The Long Riders' Guild

Pocket Typewriter linked to Long Riders

 

At first glance one may wonder how qualified were the two young men who set off from a Texas border town bound for Mexico City in 1931.

Joseph Goodwin was a Yankee with an itchy foot and a taste for peril. His companion, Robert Horiguichi, was the sophisticated, multi-lingual son of an imperial Japanese diplomat.
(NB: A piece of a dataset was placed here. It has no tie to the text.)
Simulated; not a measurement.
{"formula": "Ba2In7Ge", "space_group": "P-4m2", "property": "electric field gradients and quadrupole couplings", "method": {"name": "r²SCAN", "program": "dft", "known_error": "In our tests on 74 crystals, 83 quadrupole couplings of various elements lay typically 10% from the measured ones, and within 25% four times in five, though small ones can be far off."}, "notes": ["The gradients are for atoms at rest. Vzz is the tensor's principal value of largest size. A coupling is the size of eQVzz/h, for the isotope's tabulated quadrupole moment Q (Stone, IAEA, INDC(NDS)-0833, 2021). A site's number counts its element's sites in the structure's order.", "Spin–orbit coupling is left out, which can move the gradients at and beside In. In our tests it moved some heavy elements' by next to nothing, and Bi's in Bi₂Se₃ by over half."], "caution": "Some of these results are doubtful; see the notes after them.", "structure": {"cell": {"a": 5.034, "c": 11.715}, "sites": [["Ba", "2g", 0, 0.5, 0.2597], ["In", "1a", 0, 0, 0], ["In", "1b", 0.5, 0.5, 0], ["In", "1c", 0.5, 0.5, 0.5], ["In", "2g", 0, 0.5, 0.6219], ["In", "2g", 0, 0.5, 0.8647], ["Ge", "1d", 0, 0, 0.5]], "relaxed_in": "r²SCAN", "starting_structure": "a calculated one from the Alexandria database"}, "values": {"sites": {"Ba": {"Vzz_1e21_V_per_m2": 1.72, "asymmetry": 0.68, "isotope": "137Ba", "quadrupole_coupling_size_MHz": 9.82, "highest_NQR_line_MHz": 5.28}, "In1": {"Vzz_1e21_V_per_m2": -8.81, "asymmetry": 0.0, "Vzz_axis": "along c", "isotope": "115In", "quadrupole_coupling_size_MHz": 164, "highest_NQR_line_MHz": 27.4}, "In2": {"Vzz_1e21_V_per_m2": -9.56, "asymmetry": 0.0, "Vzz_axis": "along c", "isotope": "115In", "quadrupole_coupling_size_MHz": 178, "highest_NQR_line_MHz": 29.7}, "In3": {"Vzz_1e21_V_per_m2": -9.53, "asymmetry": 0.0, "Vzz_axis": "along c", "isotope": "115In", "quadrupole_coupling_size_MHz": 178, "highest_NQR_line_MHz": 29.6}, "In4": {"Vzz_1e21_V_per_m2": 7.08, "asymmetry": 0.06, "Vzz_axis": "at right angles to c", "isotope": "115In", "quadrupole_coupling_size_MHz": 132, "highest_NQR_line_MHz": 22.0}, "In5": {"Vzz_1e21_V_per_m2": -2.39, "asymmetry": 0.12, "Vzz_axis": "along c (towards a neighbouring In)", "isotope": "115In", "quadrupole_coupling_size_MHz": 44.6, "highest_NQR_line_MHz": 7.43}, "Ge": {"Vzz_1e21_V_per_m2": -9.92, "asymmetry": 0.0, "isotope": "73Ge", "quadrupole_coupling_size_MHz": 47.0, "highest_NQR_line_MHz": 7.83}}}, "ground_state": {"method": "r²SCAN", "program": "dft", "energy_above_hull_meV_per_atom": 24, "magnetic_order": "none"}, "notes_on_the_results": {"notes": ["By Löwdin's projections, In1's p orbital along the axis of Vzz holds 0.74 electrons, and the two across it 0.60 each on average; In2's p orbital along the axis of Vzz holds 0.75 electrons, and the two across it 0.59 each on average; In3's p orbital along the axis of Vzz holds 0.76 electrons, and the two across it 0.62 each on average. These counts move charge from anions to cations, so they compare only between sites with like neighbours, and to about 0.03 electron. In our tests an imbalance of under 0.2 electron followed the gradient poorly.", "At Ba and Ge, a coarser mesh of k-points may change the gradient by up to a quarter, or by 0.04 × 10²¹ V/m² where it is small."]}, "run_times": {"this_property": ["r²SCAN single point with electric field gradients, 2 runs (10 atoms): 16 s (648 k-points) and 31 s (1,280 k-points) on 16 vCPUs (AMD EPYC).", "r²SCAN single point (10 atoms, 294 k-points): 48 s on 4 vCPUs (AMD EPYC).", "Together these used 16 vCPU-minutes."]}}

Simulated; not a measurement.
{"title": "H• breaking the last Si–C back bond of (*C)SiH₃, from the Si side, on 4H-SiC(0001), with one H on each top Si atom (after 2 H₂)", "sort": "a radical's attack on the last back bond", "process": "chemical etching, by neutral molecules or atoms in a vacuum, with no ions, light or solvent", "equation": "(*C)SiH₃ + H(g) → *C• + SiH₄(g)", "notation": "A star marks an atom that is bound to the rest of the solid, a dot a dangling bond, and (g) one molecule or atom in the gas.", "surface": "4H-SiC(0001), with one H on each top Si atom. The surface had already been through (*C)₃SiH + H₂(g) → (*C)₂SiH₂ + *CH. Then came (*C)₂SiH₂ + H₂(g) → (*C)SiH₃ + *CH. Each earlier step gave the lowest such product that a search found, whatever its barrier.", "molecules": ["H, hydrogen atom"], "series": [{"series": "A radical breaks one of a surface atom's bonds (the etchant: H; the surface: 4H-SiC(0001), with one H on each top Si atom; the site: 1; the bond: to *C (a back bond); the atom's end groups: H₃; the atom's bonds to the solid: 1; the earlier steps: 2 × H₂)", "what_changes": "the atom that the radical attacks", "here": "the reacting one"}, {"series": "A radical breaks one of a surface atom's bonds (the etchant: H; the atom's end groups: H₃; the atom's bonds to the solid: 1; the atom that the radical attacks: the reacting one; the earlier steps: 2 × H₂; the kind of bond: one to the solid)", "what_changes": "the surface and its site", "here": "4H-SiC(0001), with one H on each top Si atom; site 1; (*C)SiH₃; bond to *C (a back bond)"}, {"series": "A radical breaks one of a surface atom's bonds (the etchant: H; the surface: 4H-SiC(0001), with one H on each top Si atom; the site: 1; the atom's end groups at first: H; the atom that the radical attacks: the reacting one; the kind of bond: one to the solid; the earlier steps' gas: H₂)", "what_changes": "the number of earlier steps on that atom", "here": "2, (*C)SiH₃, bond to *C (a back bond)"}], "method": {"slab": "The slab was cut from the bulk crystal, with 4 bilayers and an H-capped back. The lowest bilayer and its H are held. For this record DFT relaxed all but the 36 held atoms of the slab's 124 (Si₄₈C₄₈H₂₈), in a periodic cell of 10.65 by 10.65 Å at 120° (0.98 nm²) that is 27.5 Å high. The cell's sides and the held atoms' places were set beforehand, with our DFT code, another plane-wave PAW code.", "dft": "Plane-wave PAW DFT in VASP 6.6.1, with a cutoff of 500 eV, the Γ point alone, Gaussian smearing of 0.01 eV and a dipole correction. Each gas is one molecule in a box, at the same cutoff. The PAW datasets are VASP's C_GW_new, H_GW and Si, whose projectors are applied in real space on slabs. Structures were converged on r²SCAN+rVV10's own forces, to 0.03 eV/Å unless a doubt says otherwise, by our optimiser, in which a learned potential only chooses the next point. Each energy is then a single point from a fresh start, with its total moment held at a whole number. Where a closed shell on a slab had orbitals that polarise easily, or a narrow gap, a start with opposed moments was tried too, and a triplet if that won, if the gap was narrow or, in r²SCAN+rVV10, if one atom had filled and empty levels close together. A molecule with a small gap was tried at other total moments. Other methods began from r²SCAN+rVV10's moments, and on a slab kept an open shell's total. The lowest state is given, and that search can miss a lower one. The values in HSE06-D3(BJ), rev-vdW-DF2 and RPBE are such single points on r²SCAN+rVV10's structures, and not those methods' own minima or saddles. RPBE has no dispersion term, so can put a state that dispersion binds, as it does a large adsorbed molecule, far too high. Short launches in RPBE start each run, seed its spins, and print the charges of r²SCAN+rVV10's orbitals, which they then hold still. Their energies and forces, of which VASP can warn, aren't used.", "search": "Paths were searched with the potential PET-MAD (PET-MAD-S 1.6, learned from r²SCAN without spin), with D3(BJ) added. From 1 choice of reacting atoms it relaxed 80 poses with the bonds half made, tried to climb from 1 of them to saddles, and drove the bonds from 10 other starts, and found 10 paths, repeats included. 2 of the lowest paths were then tried in DFT. The record gives one that runs downhill from the gas if there is one, and otherwise the lowest, preferring those without side reactions. Each saddle has a negative curvature in DFT, and was followed down on both sides. A lower path, or another reaction altogether, may exist. Any barrier between the gas and the path's start wasn't searched for in DFT. Beside those counts, a second search from 21 new starts, with another learned potential, offered DFT one further path. Paths that begin after some other reaction were refused. The lowest product was also sought by a second search, from new starts.", "clusters": "A value “on a cluster” is the slab's in HSE06-D3(BJ), plus the named method's less HSE06-D3(BJ)'s on C5H21Si5, which is cut from each structure around the reacting atoms, with H on its 14 cut bonds. A gas is its own cluster. Those runs are PySCF's, all-electron and scalar-relativistic (X2C), with density fitting and no counterpoise correction. The functionals are in x2c-TZVPPall with added diffuse functions, and the VV10 and rVV10 terms are evaluated on densities that were converged without them. Whatever the cluster leaves out, such as most of a molecule's binding by dispersion, stays the hybrid's. As a test of the cut, the change from r²SCAN+rVV10 to HSE06-D3(BJ) in the reaction energy differs by 0.23 eV between cluster and slab, or 11% of that value. In six steps of deposition, ωB97M-V's values on a cluster lay a mean 0.07 eV (6%) from its values on the whole slab in our DFT code, mostly binding more, and 0.19 eV (25%) for one adsorption.", "zero_point_terms": "They are harmonic, from the vibrations of 11 atoms at and around the reacting bonds, with all the others held. DFT's are from central differences of 0.03 Å, which soften the turning of an X–H, so that a free H₂'s or HF's reads up to about 200i cm⁻¹. By an estimate on 1,800 cases, that moves a zero-point term by at most 0.02 eV (about 2% of a usual barrier), and a rate by over 0.3 decades in 4% of those with rates, and by 0.9 at most."}, "known_errors": ["For five abstractions of H from silanes and germane by H or Br atoms in the gas, whose measured activation energies are 0.03 to 0.22 eV, r²SCAN+rVV10 and HSE06-D3(BJ) gave no barrier, and CCSD(T) on r²SCAN+rVV10's paths was 67% too low, so all missed our mark. The highest step of one atom's removal didn't predict the measured activation energies of eight whole etches of Si and SiO₂, and missed our mark. Four of those, all by halogens or their atoms, had a stage for which no path to a stable product was found, and the other four were off by 1.0 eV on average (about 80%). These checks, and any counts of repeated searches, are from calculations in our DFT code, another code. The quickest 15 of 28 steps that were searched afresh in both codes had the same outcomes, and their r²SCAN+rVV10 barriers and other energies differed by a mean 0.012 eV (about 1%), and at most 0.04 eV. The other 13 are pending.", "In a random 32 steps with a whole barrier, a harder search from another seed moved that by a mean 0.02 eV (2%), and lowered no highest saddle by over 0.05 eV. Of eight with a partial or stray path, it lowered one by 1.05 eV (75% of those barriers' mean). Of 11 with no barrier, it gave a saddle in one. Of 127 steps that were searched with several choices of relay for the proton, which can't change the reaction energy, missed lower forms made that differ by over 0.1 eV (15% of its mean size) in seven, and by over 0.4 eV in two.", "Energies are electronic ones, extrapolated to no smearing,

To say these two mismatched friends were unprepared for the deserts, quicksand and brigands they encountered in the Mexican wilderness would be a mild understatement.  In one particularly harrowing episode, they were surrounded, shot, and nearly kidnapped by an armed band of Mexican bandits.

Goodwin’s book, Through Mexico on Horseback, recounts how before leaving Texas the amateur adventurers had procured what they believed were all the necessities for equestrian explorers, including “a canteen, an old pistol, and a typewriter to chronicle our escapades.”

The idea that Goodwin and Horiguichi, who had both just graduated with journalism degrees in America, could carry a typewriter in a saddlebag has always seemed unlikely, even fanciful.

Yet thanks to new information uncovered by Kris de Decker, editor of Low Tech magazine, Goodwin’s claim to have filed stories from the saddle now appears to be based on forgotten facts. A pocket typewriter (right), known as the vyrotyp, “was introduced in 1914 for use in the trenches on the battlefield or on horseback.”